■ Task item: Once you have read the data below, set it all down again exactly.

■ Exercise data:
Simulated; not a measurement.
{"formula": "Rb2Ag2PdCl6", "space_group": "C2/m", "property": "refractive index and optical absorption", "method": {"name": "r²SCAN+rVV10 by independent particles, moved to HSE06's gap, without excitons, local fields, phonons or spin–orbit coupling", "program": "dft", "known_error": "In our tests on 54 crystals with direct gaps over 1.2 eV, it missed the refractive index measured below the gap by 3% on average, while Abbe numbers were about a quarter too high, and absorption near the edge was often only half the measured."}, "notes": ["If this gap lies between the filled and the empty d levels of Pd, excitations within that shell can absorb light far below it.", "The onsets share the error of HSE06's gap. We have no test on such crystals, and in our tests on nine compounds of Pd, Pt or Ir without moments, none an oxide, fluoride or chloride, HSE06 missed the measured gap by 0.3 eV on average, either way.", "Coordinates of k are in the reciprocal axes of the conventional cell.", "The remaining notes are on the crystal's structure and ground state.", "r²SCAN+rVV10 puts Cu's and Ag's filled d levels too high, so such a compound's gap is typically 1 to 2 eV too narrow, and can close."], "values": {"refractive_index_at_long_wavelengths": 1.87, "electronic_permittivity": 3.51, "refractive_index_at_589_nm": 1.94, "refractive_index_at_589_nm_by_polarisation": {"at 38° from a": 1.79, "along b": 1.99, "at 46° from c": 2.02}, "birefringence_at_long_wavelengths": 0.175, "birefringence_at_589_nm": 0.225, "abbe_number": 16, "onset_of_direct_absorption_at_1_per_μm_eV": 3.13, "onset_above_band_gap_eV": 0.3, "onset_of_direct_absorption_at_10_per_μm_eV": 4.02, "direct_absorption_at_589_nm_per_μm": 0, "efficiency_of_an_ideal_solar_cell_0.5_μm_thick_by_direct_absorption_percent": 4.0}, "structure": {"cell": {"a": 15.411, "b": 6.901, "c": 5.478, "beta": 97.57}, "sites": [["Rb", "4i", 0.1968, 0, 0.726], ["Ag", "4i", 0.4612, 0, 0.2425], ["Pd", "2a", 0, 0, 0], ["Cl", "4i", 0.3045, 0, 0.2655], ["Cl", "8j", 0.0795, 0.2327, 0.235]], "relaxed_in": "r²SCAN+rVV10", "starting_structure": "a calculated one from the Alexandria database"}, "ground_state": {"method": "r²SCAN+rVV10", "program": "dft", "energy_above_hull_meV_per_atom": 30, "magnetic_order": "none"}, "notes_on_the_results": {"notes": ["Every transition is moved up by 1.22 eV, which makes the least direct gap 2.91 eV, as in HSE06. The band gap in HSE06 is 2.83 eV, and without phonons nothing is absorbed between the two.", "The transition across r²SCAN+rVV10's least direct gap, at the zone-boundary point k = (0.5, 0.5, −0.5), is forbidden or nearly so: its Kane energy 2|p|²/m is under 0.01 eV. No transition at that point up to 3.0 eV higher has a mean Kane energy of 1 eV.", "Some polarisation reaches 1 per μm at 2.93 eV, and at 3.29 eV all of them do, a spread of 0.36 eV. The first polarisation lies at 30° from c and the last at 20° from a, 88° apart.", "Up to 10 eV, the mean ε₂, smoothed by 0.1 eV, has 5 peaks, of which the lowest in energy and the most prominent are 0.90 at 3.4 eV, 2.2 at 4.9 eV, 2.3 at 5.6 eV and 2.5 at 6.8 eV.", "Sunlight (AM1.5G) offers 2.9 mA/cm² above the band gap of 2.83 eV, of which a film 500 nm thick on a mirror, with no reflection at its front, absorbs 1.7 by direct transitions. With only the radiative loss of a perfect absorber with that gap, a film's efficiency would be 4.0%."]}, "run_times": {"this_property": ["HSE06 single point with band energies (11 atoms, 48 k-points, bands at 3 k-points): 27 s on 16 vCPUs (Intel Xeon).", "r²SCAN+rVV10 single point with independent-particle optics (11 atoms, 60 k-points, 116 bands, k·p interpolation between the k-points): 77 s on 4 vCPUs (Intel Xeon).", "r²SCAN+rVV10 single point with independent-particle optics (11 atoms, 60 k-points, 1 k-point for the optics, 25 empty bands): 40 s on 4 vCPUs (Intel Xeon).", "Together these used 15 vCPU-minutes."]}}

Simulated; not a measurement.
{"formula": "Ti3NbIn2", "space_group": "P-3m1", "property": "magnetic moments under pressure", "method": {"name": "r²SCAN, from cells of slightly less and more volume with the shape and atoms relaxed, at 0 K", "program": "dft", "known_error": "In our tests of r²SCAN on three strongly magnetic metals, the net moment's fall with pressure was within 12% of the measured one in two of them, but three times too small in YFe₂, and in 29 crystals whose d ln m/d ln V was 1 or more, another meta-GGA found no magnetic order in half, and typically differed by a factor of two in the rest."}, "caution": "The crystal's structure or ground state is in some doubt; see the notes after the results.", "values": {"log_moment_slope_with_log_volume": null, "hydrostatic_bulk_modulus_GPa": 119}, "structure": {"cell": {"a": 4.682, "c": 5.794}, "sites": [["Ti", "1a", 0, 0, 0], ["Ti", "2d", "1/3", "2/3", 0.3267], ["Nb", "1b", 0, 0, 0.5], ["In", "2d", "1/3", "2/3", 0.8075]], "relaxed_in": "r²SCAN", "starting_structure": "a guess, made by putting other elements into another crystal's structure, and relaxing or resizing it with learned potentials"}, "ground_state": {"method": "r²SCAN", "program": "dft", "energy_above_hull_meV_per_atom": 0, "magnetic_order": "antiferromagnetic", "kind_of_order_is_decided_in_this_method": false}, "notes_on_the_results": {"notes": ["With 2% less and more volume (steps of 0.02 in ln V), and the shape and atoms relaxed, in the same magnetic order, the pressure changes by +2.50 and −2.26 GPa, which is a bulk modulus of 119 GPa. Each 1% of volume changes a by 0.31% and c by 0.37%.", "The moments are lost when squeezed, so no slope is given. From the squeezed cell to the stretched one, the integral of the spin density's size is 0.000, 0.103 and 0.162 μB per atom.", "The remaining notes are on the crystal's structure and ground state.", "The magnetic order is undecided, since the lowest states are too close to rank with confidence. Only some starts reach its moments, and DFT often gives such a metal moments that the real one lacks, so this one's may not be real."]}, "run_times": {"this_property": ["r²SCAN relaxation in a fixed cell, 6 runs (6 atoms, 972 k-points, spin-polarised): from 24 s (2 steps) to 1.7 min (4 steps) on 16 vCPUs (Intel Xeon), summing to 5.4 min."]}}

■ Response to the exercise:
Simulated; not a measurement.
{"formula": "Rb2Ag2PdCl6", "space_group": "C2/m", "property": "refractive index and optical absorption", "method": {"name": "r²SCAN+rVV10 by independent particles, moved to HSE06's gap, without excitons, local fields, phonons or spin–orbit coupling", "program": "dft", "known_error": "In our tests on 54 crystals with direct gaps over 1.2 eV, it missed the refractive index measured below the gap by 3% on average, while Abbe numbers were about a quarter too high, and absorption near the edge was often only half the measured."}, "notes": ["If this gap lies between the filled and the empty d levels of Pd, excitations within that shell can absorb light far below it.", "The onsets share the error of HSE06's gap. We have no test on such crystals, and in our tests on nine compounds of Pd, Pt or Ir without moments, none an oxide, fluoride or chloride, HSE06 missed the measured gap by 0.3 eV on average, either way.", "Coordinates of k are in the reciprocal axes of the conventional cell.", "The remaining notes are on the crystal's structure and ground state.", "r²SCAN+rVV10 puts Cu's and Ag's filled d levels too high, so such a compound's gap is typically 1 to 2 eV too narrow, and can close."], "values": {"refractive_index_at_long_wavelengths": 1.87, "electronic_permittivity": 3.51, "refractive_index_at_589_nm": 1.94, "refractive_index_at_589_nm_by_polarisation": {"at 38° from a": 1.79, "along b": 1.99, "at 46° from c": 2.02}, "birefringence_at_long_wavelengths": 0.175, "birefringence_at_589_nm": 0.225, "abbe_number": 16, "onset_of_direct_absorption_at_1_per_μm_eV": 3.13, "onset_above_band_gap_eV": 0.3, "onset_of_direct_absorption_at_10_per_μm_eV": 4.02, "direct_absorption_at_589_nm_per_μm": 0, "efficiency_of_an_ideal_solar_cell_0.5_μm_thick_by_direct_absorption_percent": 4.0}, "structure": {"cell": {"a": 15.411, "b": 6.901, "c": 5.478, "beta": 97.57}, "sites": [["Rb", "4i", 0.1968, 0, 0.726], ["Ag", "4i", 0.4612, 0, 0.2425], ["Pd", "2a", 0, 0, 0], ["Cl", "4i", 0.3045, 0, 0.2655], ["Cl", "8j", 0.0795, 0.2327, 0.235]], "relaxed_in": "r²SCAN+rVV10", "starting_structure": "a calculated one from the Alexandria database"}, "ground_state": {"method": "r²SCAN+rVV10", "program": "dft", "energy_above_hull_meV_per_atom": 30, "magnetic_order": "none"}, "notes_on_the_results": {"notes": ["Every transition is moved up by 1.22 eV, which makes the least direct gap 2.91 eV, as in HSE06. The band gap in HSE06 is 2.83 eV, and without phonons nothing is absorbed between the two.", "The transition across r²SCAN+rVV10's least direct gap, at the zone-boundary point k = (0.5, 0.5, −0.5), is forbidden or nearly so: its Kane energy 2|p|²/m is under 0.01 eV. No transition at that point up to 3.0 eV higher has a mean Kane energy of 1 eV.", "Some polarisation reaches 1 per μm at 2.93 eV, and at 3.29 eV all of them do, a spread of 0.36 eV. The first polarisation lies at 30° from c and the last at 20° from a, 88° apart.", "Up to 10 eV, the mean ε₂, smoothed by 0.1 eV, has 5 peaks, of which the lowest in energy and the most prominent are 0.90 at 3.4 eV, 2.2 at 4.9 eV, 2.3 at 5.6 eV and 2.5 at 6.8 eV.", "Sunlight (AM1.5G) offers 2.9 mA/cm² above the band gap of 2.83 eV, of which a film 500 nm thick on a mirror, with no reflection at its front, absorbs 1.7 by direct transitions. With only the radiative loss of a perfect absorber with that gap, a film's efficiency would be 4.0%."]}, "run_times": {"this_property": ["HSE06 single point with band energies (11 atoms, 48 k-points, bands at 3 k-points): 27 s on 16 vCPUs (Intel Xeon).", "r²SCAN+rVV10 single point with independent-particle optics (11 atoms, 60 k-points, 116 bands, k·p interpolation between the k-points): 77 s on 4 vCPUs (Intel Xeon).", "r²SCAN+rVV10 single point with independent-particle optics (11 atoms, 60 k-points, 1 k-point for the optics, 25 empty bands): 40 s on 4 vCPUs (Intel Xeon).", "Together these used 15 vCPU-minutes."]}}

Simulated; not a measurement.
{"formula": "Ti3NbIn2", "space_group": "P-3m1", "property": "magnetic moments under pressure", "method": {"name": "r²SCAN, from cells of slightly less and more volume with the shape and atoms relaxed, at 0 K", "program": "dft", "known_error": "In our tests of r²SCAN on three strongly magnetic metals, the net moment's fall with pressure was within 12% of the measured one in two of them, but three times too small in YFe₂, and in 29 crystals whose d ln m/d ln V was 1 or more, another meta-GGA found no magnetic order in half, and typically differed by a factor of two in the rest."}, "caution": "The crystal's structure or ground state is in some doubt; see the notes after the results.", "values": {"log_moment_slope_with_log_volume": null, "hydrostatic_bulk_modulus_GPa": 119}, "structure": {"cell": {"a": 4.682, "c": 5.794}, "sites": [["Ti", "1a", 0, 0, 0], ["Ti", "2d", "1/3", "2/3", 0.3267], ["Nb", "1b", 0, 0, 0.5], ["In", "2d", "1/3", "2/3", 0.8075]], "relaxed_in": "r²SCAN", "starting_structure": "a guess, made by putting other elements into another crystal's structure, and relaxing or resizing it with learned potentials"}, "ground_state": {"method": "r²SCAN", "program": "dft", "energy_above_hull_meV_per_atom": 0, "magnetic_order": "antiferromagnetic", "kind_of_order_is_decided_in_this_method": false}, "notes_on_the_results": {"notes": ["With 2% less and more volume (steps of 0.02 in ln V), and the shape and atoms relaxed, in the same magnetic order, the pressure changes by +2.50 and −2.26 GPa, which is a bulk modulus of 119 GPa. Each 1% of volume changes a by 0.31% and c by 0.37%.", "The moments are lost when squeezed, so no slope is given. From the squeezed cell to the stretched one, the integral of the spin density's size is 0.000, 0.103 and 0.162 μB per atom.", "The remaining notes are on the crystal's structure and ground state.", "The magnetic order is undecided, since the lowest states are too close to rank with confidence. Only some starts reach its moments, and DFT often gives such a metal moments that the real one lacks, so this one's may not be real."]}, "run_times": {"this_property": ["r²SCAN relaxation in a fixed cell, 6 runs (6 atoms, 972 k-points, spin-polarised): from 24 s (2 steps) to 1.7 min (4 steps) on 16 vCPUs (Intel Xeon), summing to 5.4 min."]}}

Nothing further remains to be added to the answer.